Watching demo videos of ZURAD Engineering’s ECM jet-cutting machines, though, it occurred to me that we can go further still. If we use ECM cut layers of the 3-D shape we want, then stack them up, we should be able to get not only much freer-form shapes, but also effectively a higher material removal rate, since we only need to remove a perimeter of stock around the shape of each layer, while if we were cutting the same part out of a solid block of stock, we’d have to remove all the material all the way to the surface of the stock.
There are many possible ways to manage the layer stackup, but locator pins for alignment and thin plastic backing for each layer seem like one straightforward option; the pins can instead be replaced with thin strips that are cut out with ECM in the same way.. The plastic backing can be burned away after the layers are stacked up.
After roughing out the shape in layers this way and stacking them up, you can do the final precision shaping work with ECM on the stacked-up part.

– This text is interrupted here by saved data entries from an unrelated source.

DFT results

When C8H18N2NiS2 in Pc is calculated with r2SCAN + spin-orbit coupling, the spin splitting of the valence band is 2 meV and the conduction-band spin splitting Δc is 5 meV.
We ran r2SCAN + spin-orbit coupling on PbLa₂Br₂ (lead lanthanum bromide) in R3̄m, No. 166 and found that its spin splitting of the valence band is 0.00 meV, its valence-band spin-splitting coefficient α is 0.00 eV Å, its conduction-band spin splitting Δc is 0.00 meV and its CB spin-splitting coefficient α is 0.00 eV Å.
We ran r2SCAN + spin-orbit coupling on AgMgGaTe₃ (silver magnesium gallium telluride) in Cm, No. 8 and found that its spin splitting of the valence band is 9 meV, its valence-band spin-splitting coefficient α is 0.42 eV Å, its conduction-band spin splitting Δc is 0.00 meV and its CB spin-splitting coefficient α is 0.35 eV Å.
We ran r2SCAN + spin-orbit coupling on SrSnS₃ (strontium tin sulfide) in Cmcm, No. 63 and found that its spin splitting of the valence band is 0.00 meV, its valence-band spin-splitting coefficient α is 0.00 eV Å, its conduction-band spin splitting Δc is 0.00 meV and its CB spin-splitting coefficient α is 0.00 eV Å.
When Ca2MgF6 in P42/mnm is calculated with r2SCAN + spin-orbit coupling, the spin splitting of the valence band is 0.00 meV, the valence-band spin-splitting coefficient α is 0.00 eV Å, the conduction-band spin splitting Δc is 0.00 meV and the CB spin-splitting coefficient α is 0.00 eV Å.
We ran r2SCAN + spin-orbit coupling on AcPdTaO₆ (actinium palladium tantalum oxide) in P3̄1c, No. 163 and found that its spin splitting of the valence band is 0.00 meV, its valence-band spin-splitting coefficient α is 0.00 eV Å, its conduction-band spin splitting Δc is 0.00 meV and its CB spin-splitting coefficient α is 0.00 eV Å.
We ran r2SCAN + spin-orbit coupling on MgNb₂Rh₃Sb₃ (magnesium niobium rhodium antimonide) in Cc, No. 9 and found that its spin splitting of the valence band is 12 meV, its conduction-band spin splitting Δc is 0.00 meV and its CB spin-splitting coefficient α is 0.07 eV Å.
We ran r2SCAN + spin-orbit coupling on barium trimolybdate in P2₁/c, No. 14 and found that its spin splitting of the valence band is 0.00 meV, its valence-band spin-splitting coefficient α is 0.00 eV Å, its conduction-band spin splitting Δc is 0.00 meV and its CB spin-splitting coefficient α is 0.00 eV Å.
When sulfur tetrabromide in Ama2, No. 40 is calculated with r2SCAN + spin-orbit coupling, the spin splitting of the valence band is 37 meV, the valence-band spin-splitting coefficient α is 0.32 eV Å, the conduction-band spin splitting Δc is 7 meV and the CB spin-splitting coefficient α is 0.12 eV Å.
We ran r2SCAN + spin-orbit coupling on ordered Sn₀.₁₂₅Ge₀.₈₇₅Te in R3m, No. 160 and found that its spin splitting of the valence band is 10 meV, its valence-band spin-splitting coefficient α is 0.59 eV Å, its conduction-band spin splitting Δc is 27 meV and its CB spin-splitting coefficient α is 0.06 eV Å.
When Na₄PdP₂S₈ in P1̄, No. 2 is calculated with r2SCAN + spin-orbit coupling, the spin splitting of the valence band is 0.00 meV, the valence-band spin-splitting coefficient α is 0.00 eV Å, the conduction-band spin splitting Δc is 0.00 meV and the CB spin-splitting coefficient α is 0.00 eV Å.
We ran r2SCAN + spin-orbit coupling on K₂SnCl₂F₄ in I4/mmm, No. 139 and found that its spin splitting of the valence band is 0.00 meV, its valence-band spin-splitting coefficient α is 0.00 eV Å, its conduction-band spin splitting Δc is 0.00 meV and its CB spin-splitting coefficient α is 0.00 eV Å.
We ran r2SCAN + spin-orbit coupling on C10H13ClO2 in P21 and found that its spin splitting of the valence band is 0.00 meV and its conduction-band spin splitting Δc is 0.00 meV.
We ran r2SCAN + spin-orbit coupling on NaSbP₂S₆ in P2₁/c, No. 14 and found that its spin splitting of the valence band is 0.00 meV, its valence-band spin-splitting coefficient α is 0.00 eV Å, its conduction-band spin splitting Δc is 0.00 meV and its CB spin-splitting coefficient α is 0.00 eV Å.
When C8H7BF4O2Si in P-1 is calculated with r2SCAN + spin-orbit coupling, the spin splitting of the valence band is 0.00 meV, the valence-band spin-splitting coefficient α is 0.00 eV Å, the conduction-band spin splitting Δc is 0.00 meV and the CB spin-splitting coefficient α is 0.00 eV Å.
We ran r2SCAN + spin-orbit coupling on C₇H₁₀O₄S₂ in Cc, No. 9 and found that its spin splitting of the valence band is 3 meV and its conduction-band spin splitting Δc is 0.00 meV.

ZURAD’s soon-to-be-open-source ZURAD Two EC Jet Cutter evidently cuts 1mm-thick sheet steel with a gentle stream of water with 100 grams of NaCl per liter of water (or was it 200?), with the metal nozzle about 2.5 mm away from the steel. For some reason he positions the sheet steel horizontally instead of vertically. The video looks like it cuts at about 2mm/sec, but at one point the guy holds up a part (“a simple mechanical pawl”) with a perimeter of about 100mm, and says it took an hour and a half to cut completely through, so maybe it took 50 passes. I have no idea what current or voltage he’s seeing; on his die-sink ECM machine he uses 12 volts.